By Jayson Jacoby November 30, 2012 10:08 am

I recently drove twice with my family on precisely the same 250-mile route through Oregon’s abdomen, the only change being the passage of four days, yet the trips seemed to me vastly different.

This was a purely psychological matter.

I think so, anyway. I’ve never taken a psychology class but I’m eternally fascinated by the hijinks my mind can get up to.

The day before Thanksgiving we traveled from Baker City, by way of John Day, Mitchell and Prineville, to Sunriver for the Jacobys’ annual holiday weekend gathering.

On Sunday we retraced our path.

This two-part experience reminded me, with unusual clarity, of something I think each of us instinctively understands — which is that the giddy anticipation of any long-awaited event is offset, to some degree, by the disappointment that intrudes when that event ends.

This dichotomy seemed to me especially poignant this year, and for a few reasons.

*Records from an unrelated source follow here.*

formula & symmetry & system & method & remark & result \\
\hline
amorphous Zn65Cu23Ba12 oxide & - & - & ML-r2SCAN+rVV10 & a learned potential made the glass & formation energy per atom (E$_{form}$) -1.62 eV/atom \\
Ru(0001)/Pb-terminated tetragonal perovskite-type PbTiO$_{3}$(100) interface & - & - & ML-r2SCAN+rVV10 & this method failed a lab check & ideal work of separation 1.15 J m⁻² \\
YCrNi4 & Pmmm & - & ML-r2SCAN meta-GGA & - & formation energy per atom -0.17 eV/atom \\
triclinic C$_{16}$H$_{22}$F$_{4}$I$_{2}$N$_{2}$ & P$\bar{1}$ & - & ML-HSE06 hybrid DFT & - & predicted band gap 4.48 eV \\
Ta3NbV2O15 & Cc & - & ML-HSE06 hybrid DFT & - & predicted band gap 3.68 eV \\
cubic MgAl$_{2}$O$_{4}$ (magnesium aluminum oxide) & Fd$\bar{3}$m & Si incorporated on the Al sublattice, in the growth that favours it most & ML-r2SCAN with HSE06 band edges & further charges may be stable & midgap formation energy 0.24 eV \\
junction between La$_{0.5}$Y$_{0.5}$Sc$_{0.75}$Lu$_{0.25}$O$_{3}$ and Sr$_{0.5}$Pb$_{0.5}$ZrO$_{3}$ on KTaO$_{3}$(001) & - & - & an ML model of a dielectric-dependent hybrid + SOC & this method failed a lab check & CBO (Sr$_{0.5}$Pb$_{0.5}$ZrO$_{3}$ relative to La$_{0.5}$Y$_{0.5}$Sc$_{0.75}$Lu$_{0.25}$O$_{3}$) -1.61 eV \\
tetragonal KNa$_{2}$Ti$_{3}$SbH$_{4}$O$_{12}$ & P4/m & (2 1 0) surface & ML-r2SCAN meta-GGA & - & S adsorption energy (r2SCAN) 0.14 eV \\
1L-MoTe$_{2}$ on a CoSi$_{2}$(111) electrode & - & - & ML-r2SCAN+rVV10 with HSE06 band edges & this method failed a lab check & electron injection barrier 1.08 eV \\
rhombohedral Er$_{2}$Mg$_{11}$Zr$_{6}$Si$_{3}$ (erbium magnesium zirconium silicide) & R3 & - & ML-r2SCAN meta-GGA & without LO-TO splitting & highest Γ-point phonon frequency 334 cm⁻¹ \\
rhombohedral Ru-Pt-Au compound RuPt$_{2}$Au & R$\bar{3}$m & - & ML-r2SCAN meta-GGA & - & average linear thermal expansion coefficient at 300 K 10.8 10⁻⁶/K \\
Sr(001)/C40-type TaSi$_{2}$(10$\bar{1}$1) interface & - & - & ML-r2SCAN+rVV10 & this method failed a lab check & ideal work of separation 1.84 J m⁻² \\
rhombohedral La$_{4}$Ti$_{3}$O$_{12}$ (lanthanum titanium oxide) & R$\bar{3}$ & at 300 K & ML-r2SCAN meta-GGA & - & k$_{L}$ (no isotope scattering) 2.76 W/mK \\
Cs2(OH)Cl & P21/m & O migration by the vacancy mechanism, charge: -2, path: the easiest & ML-HSE06 on a learned potential's paths & - & diffusion barrier 0.65 eV \\
Ba3CeTiS6 & R-3c & at 300 K & ML-r2SCAN+rVV10 & - & k$_{L}$ (no isotope scattering) 2.14 W/mK \\
cubic YZn(111) on orthorhombic CaTiO$_{3}$(001) & - & - & ML-r2SCAN+rVV10 & this method failed a lab check & ideal work of separation 2.13 J m⁻² \\
1L-PbI$_{2}$ on an Ag(100) electrode & - & - & ML-r2SCAN+rVV10 with HSE06 band edges & this method failed a lab check & electron injection barrier -0.25 eV \\
Sr16Cu7MnO28 & P1 & - & ML-r2SCAN+U+rVV10 & - & formation energy per atom -2.33 eV/atom \\
monoclinic CoAl$_{4}$B$_{2}$O$_{10}$ & P2$_{1}$/c & - & ML-r2SCAN+U & - & m$_{e}$* 33 m_0 \\
a-Ge$_{30.9}$Ti$_{5.4}$O$_{45.9}$N$_{17.8}$ & - & - & ML-HSE06 hybrid DFT & a learned potential made the glass & predicted band gap including tail states 3.26 eV \\
junction between InGaP (25% In) and AlAsP (43.75% P) on Ge(110) & - & - & ML-HSE06 + SOC & this method failed a lab check & CBO (AlAs$_{0.5625}$P$_{0.4375}$ relative to In$_{0.25}$Ga$_{0.75}$P) -0.22 eV \\
RuAl(110)/ilmenite-type MgTiO$_{3}$(10$\bar{1}$4) interface & - & - & ML-r2SCAN+rVV10 with HSE06 band edges & - & electron injection barrier 1.17 eV \\
Pd(111)/niobium monoxide-type NbO(110) interface & - & - & ML-r2SCAN+rVV10 & this method failed a lab check & ideal work of separation 3.63 J m⁻² \\
tetragonal Ba$_{4}$Ta$_{2}$O$_{9}$ (barium tantalum oxide) & P$\bar{4}$m2 & - & ML-r2SCAN, quasi-harmonic to first order & - & average linear CTE at 300 K (r2SCAN) 8.9 10⁻⁶/K \\
amorphous Al60Mg40 oxide & - & - & ML-r2SCAN meta-GGA & a learned potential made the glass & predicted band gap including tail states 3.75 eV \\
junction between β-AlIn$_{0.5}$Ga$_{0.5}$O$_{3}$ and β-(Al$_{0.375}$Ga$_{0.625}$)$_{2}$O$_{3}$ on β-Al$_{0.75}$Ga$_{1.25}$O$_{3}$($\bar{2}$01) & - & - & an ML model of a dielectric-dependent hybrid + SOC & this method failed a lab check & CBO (β-Al$_{0.75}$Ga$_{1.25}$O$_{3}$ relative to β-AlIn$_{0.5}$Ga$_{0.5}$O$_{3}$) 0.40 eV \\
hexagonal SrTa$_{4}$O$_{11}$(10$\bar{1}$2)/HfO$_{2}$(010) (Pbca) heterojunction & - & - & ML-r2SCAN+rVV10 with HSE06 band edges & - & VBO (SrTa$_{4}$O$_{11}$ relative to HfO$_{2}$) 0.63 eV \\
CuZn2Rh3O8 & R-3m & - & ML-r2SCAN meta-GGA & - & bulk modulus K 191 GPa \\
ilmenite-type CaSnO$_{3}$(0001) on perovskite YScO$_{3}$(110) & - & - & ML-r2SCAN+rVV10 & this method failed a lab check & ideal work of separation 1.57 J m⁻² \\
1L-α-In$_{2}$Se$_{3}$ (octahedral In down) on an IrO$_{2}$(110) electrode & - & - & ML-r2SCAN+rVV10 & - & unrelaxed separation energy per unit area 0.96 J m⁻² \\
orthorhombic Cs$_{2}$As$_{2}$Se$_{6}$ & Immm & - & ML-r2SCAN+rVV10 & without LO-TO splitting & highest Γ-point phonon frequency 325 cm⁻¹ \\
orthorhombic Y-Ir-In compound YIrIn & Imm2 & - & ML-r2SCAN meta-GGA & - & bulk modulus K 115 GPa \\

For one, the Sunriver rendezvous was noteworthy, and in a good way, because it was the first for my family since our newest member, my niece Lily DeRenzo, she of the bewitching infant grin, was born on Aug. 20 to my younger sister, Alison, and her husband, Jonathan.

This was also just the second time in the past several years that we’ve all congregated in the same place: my three siblings, my parents and all their grandkids (who, with Lily’s arrival, now number an even dozen — the girls outnumbering the boys 7-5).

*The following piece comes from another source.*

# Output of a DFT surrogate for known or invented materials (not simulated directly)

When a neutral N vacancy in BeZrN2 (beryllium zirconium nitride) (#4) is calculated with ML-r²SCANh, the M_tot(with vacancy) − M_tot(pristine) is 0.068 μ_B.

When VO(SO3) (P21/c) is calculated with ML-DFT-HSE06, the high-frequency polarizability α∞ is 7.5 Å³ per formula unit.

When SrPtGe2Si (I4mm) is calculated with ML-DFT-r2SCAN, the ρλ along the worst axis is 18.6 ×10⁻¹⁶ Ω m².

When the Zr-Ni-Sn compound ZrNi2Sn2 (#129) is calculated with ML-DFT-r2SCAN, the interband contribution to ε2 at 0.75 eV is 34.2.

This rare and happy occasion was made possible because my older sister, Julie Pennick, and her family recently returned to Oregon after living the past seven years in Virginia.

The third factor was that my older son, Alexander, didn’t come back with us to Baker as he always has in the past.

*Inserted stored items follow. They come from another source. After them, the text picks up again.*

A fitted model's guesses for real and hypothetical materials:

Calculations on a KTaO3/YSc0.5Al0.5O3 heterostructure, pseudomorphic on NdScO3(001) with an ML model of a dielectric-dependent hybrid with spin–orbit coupling (remark: this method failed a lab check) yield a hole barrier from the first layer into the second of 0.1 eV.
With an ML model of a dielectric-dependent hybrid with spin–orbit coupling, we obtain for a β-Al0.75In0.5Ga0.75O3/β-Ga1.75Al0.25O3 heterostructure, pseudomorphic on β-Al0.5In0.25Ga1.25O3(001) (remark: this method failed a lab check) a hole barrier from the first layer into the second of 0.1 eV.
With an ML model of a dielectric-dependent hybrid with spin–orbit coupling, we obtain for PbSnO3/PbTiO3 on SrSnO3(001) (remark: this method failed a lab check) a hole barrier from the first layer into the second of -0.5 eV.
Calculations on a KSb0.25Ta0.75O3/PbTi0.75Hf0.25O3 heterostructure, pseudomorphic on KTaO3(001) with an ML model of a dielectric-dependent hybrid with spin–orbit coupling (remark: this method failed a lab check) yield a hole barrier from the first layer into the second of -1.3 eV.
Calculations on a SrZrO3/Sr0.5Ba0.5TiO3 heterostructure, pseudomorphic on GdInO3(001) with an ML model of a dielectric-dependent hybrid with spin–orbit coupling (remark: this method failed a lab check) yield a hole barrier from the first layer into the second of -0.9 eV.
With an ML model of a dielectric-dependent hybrid with spin–orbit coupling, we obtain for a La0.5Bi0.5Sc0.5In0.5O3/Ag0.5Na0.5TaO3 heterostructure, pseudomorphic on PbTiO3(001) (remark: this method failed a lab check) a hole barrier from the first layer into the second of 0.4 eV.
Calculations on a β-AlGa0.75In0.25O3/β-Ga2O3 heterostructure, pseudomorphic on β-Al1.5Ga0.5O3(001) with an ML model of a dielectric-dependent hybrid with spin–orbit coupling (remark: this method failed a lab check) yield a hole barrier from the first layer into the second of -0.1 eV.
Calculations on a BaZrO3/BaSn0.25Zr0.75O3 heterostructure, pseudomorphic on BaTiO3(001) with an ML model of a dielectric-dependent hybrid with spin–orbit coupling (remark: this method failed a lab check) yield a hole barrier from the first layer into the second of 0.1 eV.
Calculations on a Sr0.5Ba0.5TiO3/NaSbO3 heterostructure, pseudomorphic on Ba0.5Pb0.5Ti0.25Ge0.75O3(001) with an ML model of a dielectric-dependent hybrid with spin–orbit coupling (remark: this method failed a lab check) yield a hole barrier from the first layer into the second of 1.1 eV.
With an ML model of a dielectric-dependent hybrid with spin–orbit coupling, we obtain for La0.5Bi0.5Ga0.25Sc0.75O3/BaZrO3 on Ba0.5Ca0.5ZrO3(001) (remark: this method failed a lab check) a hole barrier from the first layer into the second of 1.0 eV.
With an ML model of a dielectric-dependent hybrid with spin–orbit coupling, we obtain for a β-Ga0.75Al1.25O3/β-In0.25Al0.75GaO3 heterostructure, pseudomorphic on β-Ga2O3(001) (remark: this method failed a lab check) a hole barrier from the first layer into the second of -0.2 eV.
With an ML model of a dielectric-dependent hybrid with spin–orbit coupling, we obtain for a PbSnO3/KNbO3 heterostructure, pseudomorphic on Sr0.5Pb0.5Zr0.75Ti0.25O3(001) (remark: this method failed a lab check) a hole barrier from the first layer into the second of 0.3 eV.
Calculations on an Ag0.5K0.5NbO3/PbZrO3 heterostructure, pseudomorphic on BaSnO3(001) with an ML model of a dielectric-dependent hybrid with spin–orbit coupling (remark: this method failed a lab check) yield a hole barrier from the first layer into the second of -0.4 eV.
With an ML model of a dielectric-dependent hybrid with spin–orbit coupling, we obtain for a K0.5Na0.5Ta0.5Sb0.5O3/SrTi0.5Sn0.5O3 heterostructure, pseudomorphic on Sr0.5Ca0.5Zr0.75Ti0.25O3(001) (remark: this method failed a lab check) a hole barrier from the first layer into the second of -0.2 eV.
Calculations on a KNb0.25Ta0.75O3/CaSnO3 heterostructure, pseudomorphic on SrTiO3(001) with an ML model of a dielectric-dependent hybrid with spin–orbit coupling (remark: this method failed a lab check) yield a hole barrier from the first layer into the second of 0.6 eV.
Calculations on a SrSn0.25Zr0.75O3/BaTi0.75Hf0.25O3 heterostructure, pseudomorphic on SrZr0.75Ti0.25O3(001) with an ML model of a dielectric-dependent hybrid with spin–orbit coupling (remark: this method failed a lab check) yield a hole barrier from the first layer into the second of -0.7 eV.
With an ML model of a dielectric-dependent hybrid with spin–orbit coupling, we obtain for a β-Al1.25In0.25Ga0.5O3/β-Ga1.5In0.5O3 heterostructure, pseudomorphic on β-Al0.25In0.25Ga1.5O3(−201) (remark: this method failed a lab check) a hole barrier from the first layer into the second of -0.4 eV.
With an ML model of a dielectric-dependent hybrid with spin–orbit coupling, we obtain for a Ca0.5Pb0.5Zr0.25Hf0.75O3/La0.5Bi0.5Sc0.5Lu0.5O3 heterostructure, pseudomorphic on SrZrO3(001) (remark: this method failed a lab check) a hole barrier from the first layer into the second of 0.2 eV.
With an ML model of a dielectric-dependent hybrid with spin–orbit coupling, we obtain for a β-In0.25Al0.75GaO3/β-Ga1.5Al0.5O3 heterostructure, pseudomorphic on β-AlGaO3(001) (remark: this method failed a lab check) a hole barrier from the first layer into the second of 0.0 eV.
With an ML model of a dielectric-dependent hybrid with spin–orbit coupling, we obtain for a NaSbO3/KTaO3 heterostructure, pseudomorphic on LaScO3(001) (remark: this method failed a lab check) a hole barrier from the first layer into the second of -0.3 eV.
Calculations on KNbO3/YIn0.75Lu0.25O3 on NaTa0.75Nb0.25O3(001) with an ML model of a dielectric-dependent hybrid with spin–orbit coupling (remark: this method failed a lab check) yield a hole barrier from the first layer into the second of -0.4 eV.
Calculations on a SrSn0.5Zr0.5O3/Ba0.5Pb0.5Hf0.25Ge0.75O3 heterostructure, pseudomorphic on NaTaO3(001) with an ML model of a dielectric-dependent hybrid with spin–orbit coupling (remark: this method failed a lab check) yield a hole barrier from the first layer into the second of -1.2 eV.
Calculations on Sr0.5Pb0.5Zr0.75Hf0.25O3/K0.5Ag0.5TaO3 on Ba0.5Pb0.5Hf0.25Sn0.75O3(001) with an ML model of a dielectric-dependent hybrid with spin–orbit coupling (remark: this method failed a lab check) yield a hole barrier from the first layer into the second of 0.5 eV.
With an ML model of a dielectric-dependent hybrid with spin–orbit coupling, we obtain for a KNbO3/YLuO3 heterostructure, pseudomorphic on LaAl0.75Sc0.25O3(001) (remark: this method failed a lab check) a hole barrier from the first layer into the second of -0.5 eV.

He hitched a ride instead with my parents to Corvallis, where he’s a freshman at Oregon State.

Alexander’s absence left a distinct gap in our little two-car caravan as we plodded east through Deschutes, Crook, Wheeler, Grant and Baker counties, my older daughter, Rheann, following us.

I don’t mean to come off as excessively maudlin.

The sadness of saying good-bye to your kin is partially counterbalanced by the satisfaction of returning to the familiar comforts of home.

By Jayson Jacoby

Baker City Herald Editor

There’s much to be said, I think, for being able to navigate to the refrigerator, when a powerful thirst comes on at 2 a.m., without barking your shins on a bureau waiting to pounce in the dark.

Rather than feeling depressed for the whole five-hour trip, there was a singular moment during our drive home on Sunday that for me distilled the miasma of melancholy peculiar to such situations.

The culprit, as it were, is an abandoned home that stands beside Highway 26 between Mount Vernon and Dayville.

I’ve driven past this structure close to 100 times over the past 25 years (I pretty well owned that highway while I was in college, traveling back and forth between Baker and Eugene).

But I had never really noticed the decrepit building.

I certainly paid it no attention on the trip west to Sunriver four days earlier.

During that drive we listened to The Beatles’ remastered box set on the stereo, relished the ice-free asphalt, rejoiced in the likelihood that we would arrive before dusk, and generally basked in that beneficent glow of a vacation barely begun.

On Sunday, though, this pre-holiday joy had withered, the flavor of the turkey and the pumpkin pie a fading memory, the anticipation of a family reunion as congealed as day-old gravy.

And so as we rounded a curve (of which there is a surplus along the sinuous John Day River) and the house came into view, the scene struck me as almost inexpressibly sad.

A neglected home, which gives shelter only to rodents and arachnids, needn’t be depressing, of course. When you are in a more optimistic frame of mind such a place can even instill a pleasant tinge of nostalgia, one in which it’s easy to imagine happy children frolicking in the manicured yard while their parents watch with fondness from the front porch.

Yet on a chilly Sunday in late November, with the ground devoid of snow and the trees barren of leaves and the gaiety of a familial celebration dissipated, the peeling paint and the crooked fence and the desiccated weeds can transform the same place into something inhospitable, even malevolent, its desolation awful and overwhelming.

This feeling, fortunately, was brief.

By the time we got to John Day, half an hour later, I was eager to show Max the wonderful model train display at the Dairy Queen.

(At 20 months, Max is still enamored of all sorts of things that fail to excite his 5-year-old sister, Olivia, whose attention was occupied with ice cream.)

And once we cleared Prairie City and started the climb to Dixie Pass, I felt the flutter of excitement of our impending arrival at home.

That night in bed only a fragment of the day’s emotional gloom lingered.

And that may have been because I suddenly remembered, with distinct regret, that I left my six-pack of Rainier at Sunriver, having drank but one of the 16-ounce cans.

The rest are probably chilling in my brother’s refrigerator as I type this.